Xgb.train slower with gpu_hist than with just hist

Hi All,

I’m going through this tutorial on xgboost and the author mentioned that using gpu_hist should be “blazing fast” when compared with just passing hist as a parameter. No matter what I do, the GPU utilization seems to be stuck at 40% while my CPU uses all 24 logical cores at 100%, and is nearly twice as fast.

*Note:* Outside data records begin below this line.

Simulation summary

According to r2SCAN+rVV10, Np2TlK3Se6 [C2/m] has a nearest-neighbour Np–Se distance of 2.68 Å, a nearest-neighbour K–Se distance of 3.16 Å and a nearest-neighbour Tl–Se distance of 3.18 Å.
According to r2SCAN+rVV10, AuYBaTeSe2 [Cmcm] (remark: elastically unstable) has an elastic stiffness constant C44 of -16.2 GPa, an elastic stiffness constant C55 of 22.0 GPa and an elastic stiffness constant C66 of 32.3 GPa.
According to r2SCAN+U, NiMnO2F2 [P2/c] has a rigidity modulus of 76.7 GPa, an E-modulus of 197 GPa, a Poisson's ratio σ of 0.29, a D_calc of 5.03 g/cm^3, a bulk modulus (K) of 153 GPa and a universal anisotropic index of 0.40.
According to r2SCAN, Nb5Ba5O14 [P2/m] has an average Bader volume of Ba of 21.7 Å^3, an average Bader volume of Nb of 11.9 Å^3 and an average Bader volume of O of 12.6 Å^3.
At the r2SCAN+rVV10 level, InEuNa2Sb2 [Pmc21] shows an average volume per atom of 30 Å³/atom.
At the r2SCAN level, InCoY2 [P4/mmm] shows an average volume per atom of 23 Å³/atom.
According to r2SCAN, MgEuGe [Pnma] has a 4p orbital population per Ge atom (occupied states) of 3.6 and an EF-referenced center of mass of the occupied Ge 4p partial DOS of -2.02 eV.
At the r2SCAN level, RhRuLa4 [C2/c] shows an average Bader volume of La of 30.4 Å^3, an average Bader volume of Ru of 32.4 Å^3 and an average Bader volume of Rh of 32.4 Å^3.
At the r2SCAN+rVV10 shifted to the HSE06 gap level, C12H6O2Br4 [C2] shows a n (E ∥ b, λ = 589 nm) of 1.71, a refractive index at 589 nm nearly normal to the ab plane of 2.05 and a n (λ = 589 nm, E at 6° to a) of 2.12.
According to r2SCAN, PaCeNa2S4 [P2/m] has a Ce 5d projected DOS at the Fermi level (states/eV per Ce atom) of 0.39, a Ce 4f projected DOS at the Fermi level (states/eV per Ce atom) of 0.23, a Pa 6d projected DOS at the Fermi level (states/eV per Pa atom) of 0.64, a Pa 5f projected DOS at the Fermi level (states/eV per Pa atom) of 1.00 and a S 3p projected DOS at the Fermi level (states/eV per S atom) of 0.044.
At the r2SCAN level, NiRh4 [Immm] shows a plasma frequency of 6.36 eV, a √⟨v_F²⟩ of 3.88 ×10⁵ m/s, a ρ·λ of 5.33 ×10⁻¹⁶ Ω m², a plasma frequency along the direction where it is lowest of 5.71 eV, a largest intraband plasma frequency of 7.14 eV and a ρλ along the most favorable axis of 4.34 ×10⁻¹⁶ Ω m².
At the r2SCAN level, Sc2RuPt [P4/mmm] shows an interband contribution to ε2 at 0.5 eV of 51, an interband contribution to ε2 at 0.75 eV of 59, an interband contribution to ε2 at 1 eV of 46, an interband contribution to ε2 at 1.25 eV of 28, an interband contribution to ε2 at 1.5 eV of 22 and an interband contribution to ε2 at 2 eV of 12.
According to r2SCAN+rVV10 shifted to the HSE06 gap, ZnBeTe2 [P-4m2] has a RI at 589 nm (polarization ⊥ c) of 2.87 and a nc(589 nm) of 2.89.
According to r2SCAN, Ga2RuCa2 [Immm] (remark: metallic, and in good metals electrons carry most of the heat) has a ratio of bulk modulus to shear modulus of 2.11, a longitudinal sound velocity of 4.34 km/s, a shear wave velocity of 2.34 km/s, an average sound velocity of 2.61 km/s, a Debye temperature θD of 277 K and a κph,min of 0.64 W/(m K).
At the r2SCAN level, GaZn2CuLa [Imm2] shows an ε1 at 633 nm of -5.9 and an imaginary part of the dielectric constant at a wavelength of 633 nm of 17.
According to HSE06, NiSCl [Pmmn] has a theoretical bandgap energy of 0.2 eV.
According to r2SCAN, Y6MnGe2S14 [P3] has a magnetic moment of 0.0 Bohr magnetons per atom.
At the r2SCAN level, Mn2SbAs [P-6m2] shows a logarithmic volume derivative of the magnetic moment of 0.78 and a bulk modulus (K) of 53.0 GPa.
According to r2SCAN, BeCaPH [P3m1] has a CBM effective mass of 0.55 m_0.
According to r2SCAN, Ga4V2Ca [I4/mmm] has a plasma frequency of 1.94 eV, a √⟨v_F²⟩ of 3.64 ×10⁵ m/s, a ρ·λ of 51.9 ×10⁻¹⁶ Ω m², a plasma frequency along the direction where it is lowest of 1.58 eV, a largest intraband plasma frequency of 2.51 eV and a ρλ along the most favorable axis of 31.5 ×10⁻¹⁶ Ω m².
According to r2SCAN, SnNbScC [P63mc] has a perceptual lightness L* of 77, an a* (CIELAB colour) of -2, a CIELAB b* (+ yellow, − blue) of 4 and a chroma C* of 5.
According to r2SCAN, Ga2Ba8Ge [C2/m] has a net magnetization of 0.047 T and a spin polarization at the Fermi level of 72 %.
At the r2SCAN level, Li4Mg2HgTl [P-4m2] shows an electronic density of states at the Fermi level N(EF) of 0.29 per eV per atom.
According to r2SCAN+rVV10, Ac4N2Te2Se [C2/m] has a hole effective mass at 3° from the a* axis of 0.33 m_0, a m* of holes at 3° from the c-axis of 1.0 m_0 and a b-axis hole mass mh,b of 4.3 m_0.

Calculated properties

Q: What does WC give for rutile niobium(IV) oxide?
A: The D(E) averaged from about 0.2 eV below to about 0.2 eV above EF is 0.502 states/eV per atom.

Q: What does SevenNet-0 (machine-learned potential) give for 2H delafossite copper aluminum dioxide (under an applied pressure of 10 GPa)?
A: The atomic volume is 9.6 A^3/atom.
As measured, CuAlO2 (P63/mmc) at ambient pressure has a volume of 9.99 Å³/atom (diffraction).

Task: estimate the DFT-LDA result for Pd3Ru2NiSi3 [Pm] (remark: doubtful: it includes the strain energy of another functional's geometry).
Answer: heat of formation -0.53 eV/atom

Q: What does DFT-LDA give for tetragonal SnZrBa2O6 [No. 123]?
A: The atomic volume is 14.1 A^3/atom.

Q: What does optB88-vdW give for trigonal GeBi3SbS7 [No. 156] (remark: doubtful: it includes the strain energy of another functional's geometry)?
A: The heat of formation is -0.45 eV/atom.

Task: estimate the HSEsol result for cubic BiPb2ScO6 [No. 225].
Answer: calculated smallest direct gap 3.260 eV

Q: What does PET-MAD-S 1.6 (machine-learned potential) give for InGa2PSb2 [I-4m2]?
A: The Voigt–Reuss–Hill shear modulus is 28.12 GPa, the E_VRH is 71.57 GPa, the elastic modulus C11 is 94.41 GPa, the elastic modulus C12 is 22.90 GPa, the elastic modulus C13 is 39.40 GPa and the elastic modulus C33 is 80.30 GPa.

Task: estimate the revTPSS result for monoclinic CuVCl2F [No. 12].
Answer: net magnetization 0.00 μ_B/atom

Q: What does r2SCAN meta-GGA give for orthorhombic Cr2TiGe6 [No. 21] (-4.5% equibiaxial strain in (001)) (remark: doubtful)?
A: The atomic volume is 14.0 A^3/atom.

Q: What does PBE+SOC give for B2 TiRu?
A: The D(E) averaged from about 0.2 eV below to about 0.2 eV above EF is 0.268 states/eV per atom and the average electron speed at the Fermi level is 6.606 10⁵ m/s.

Q: What does r2SCAN meta-GGA give for orthorhombic Zr2TiSe6 [No. 71]?
A: The D(E) averaged from about 0.2 eV below to about 0.2 eV above EF is 0.377 states/eV per atom, the spin polarisation in the vicinity of the Fermi level is 57.78 % and the maximum site-projected spin moment is 0.739 Bohr magnetons.

Task: estimate the MACE-MPA-0 (machine-learned potential) result for Fe2PtNi [C2/m].
Answer: heat of formation -0.07 eV/atom

Task: estimate the r2SCAN meta-GGA result for cubic Ni2Na [No. 227] (remark: doubtful).
Answer: net magnetization 0.42 μ_B/atom

Q: What does r2SCAN meta-GGA give for tetragonal Ti2SrPbO6 [No. 123] (under an applied pressure of 5 GPa)?
A: The atomic volume is 11.8 A^3/atom.

Task: estimate the DFT (PBE) result for orthorhombic Zn2MgSe3 [No. 25].
Answer: lowest zone-center optical phonon frequency (negative if imaginary) 41.51 cm⁻¹

Q: What does HSE06 hybrid DFT give for a two-dimensional structure of CdO (cadmium monoxide) (ε_biax = -1.2% in plane)?
A: The conduction band minimum below the vacuum level is 3.70 eV.

Q: What does LAK give for Al3N2P [P3m1]?
A: The heat of formation is -0.96 eV/atom.

Q: What does DFT (PBEsol) give for CoNi3B2 [Fmm2] (+2% uniaxial strain along [001])?
A: The net magnetization is 0.10 μ_B/atom.

Task: estimate the r2SCAN meta-GGA result for tetragonal VTaO5 [No. 107] (under an applied pressure of 6 GPa).
Answer: calculated smallest direct gap 0.496 eV

Q: What does PBE+D3(BJ) give for orthorhombic TaBiF8 [No. 65] (under an applied pressure of 1.5 GPa)?
A: The calculated energy gap is 3.03 eV.

Task: estimate the r2SCAN meta-GGA result for TlCuSnN2 [P-4m2].
Answer: heat of formation 0.68 eV/atom

Task: estimate the rev-vdW-DF2 result for tetragonal CuSnO2 [No. 99].
Answer: atomic volume 15.5 A^3/atom

Q: What does PBE+D3(BJ) give for monoclinic TaHfSe4 [No. 12] (-1% equibiaxial strain in (001))?
A: The atomic volume is 22.1 A^3/atom.

Q: What does r2SCAN meta-GGA give for a two-dimensional structure of ordered Hf0.6Zr0.4S2 (uniaxially strained by +1.5% along a shortest lattice vector)?
A: The calculated smallest direct gap is 1.627 eV.

Task: estimate the PBE+U result for CdCr2Al2O7 [C2/c].
Answer: heat of formation -2.51 eV/atom

Q: What does HSE06@PBE give for YInB2N4 [Cm] (at 5 GPa)?
A: The calculated energy gap is 1.89 eV.

Q: What does SevenNet-0 (machine-learned potential) give for rhombohedral LuRbAsI [No. 160] (under an applied pressure of 4 GPa)?
A: The atomic volume is 31.1 A^3/atom.

Q: What does r2SCAN meta-GGA give for tetragonal FePbO2 [No. 123]?
A: The atomic volume is 14.1 A^3/atom.

Q: What does HSEsol give for trigonal Sn2SSeTe2 [No. 156]?
A: The calculated energy gap is 0.00 eV.

Task: estimate the PW91 result for fcc iridium [No. 225].
Answer: calculated energy gap 0.00 eV
Experimentally, it has a band gap of 0 eV (fcc, a metal, no gap).

Task: estimate the r2SCAN meta-GGA result for trigonal In3NAs2 [No. 156].
Answer: D(E) averaged from about 0.2 eV below to about 0.2 eV above EF 0.107 states/eV per atom

Task: estimate the PBE+D3(BJ) result for 2H-stannic sulfide [No. 164] (+1.5% [11-20]/[0001] shear strain).
Answer: lowest zone-center optical phonon frequency (negative if imaginary) 199.7 cm⁻¹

With gpu_hist, the block of code at the bottom of my post took 31.7s and with just hist, it took 14.3 seconds. This difference is consistent with subsequent runs.

Computer Specs
CPU: Ryzen 9 3900x
GPU: RTX 2060
RAM: 32 GB @ 3600 hz
OS: Windows 10
Python: 3.11.5

I’m attempting to run this in a jupyter notebook within VSCode

What I’ve Tried

  • removed all packages, and reinstalled via pip
  • installed cuda toolkit and cuDNN
  • confirmed CUDA directory is added to the path
  • confirmed compatibility of my GPU
  • used different parameters like "device":"cuda" and "device:gpu" combined with "hist"
  • ran 100, 1000, 5000, and 10000 boosts - CPU is consistently faster

Running code block (see bottom of post):


params = {"objective": "reg:squarederror", "tree_method": "hist"}
n = 5000

evals = [(dtrain_reg, "train"),(dtest_reg, "validation")]

model = xgb.train(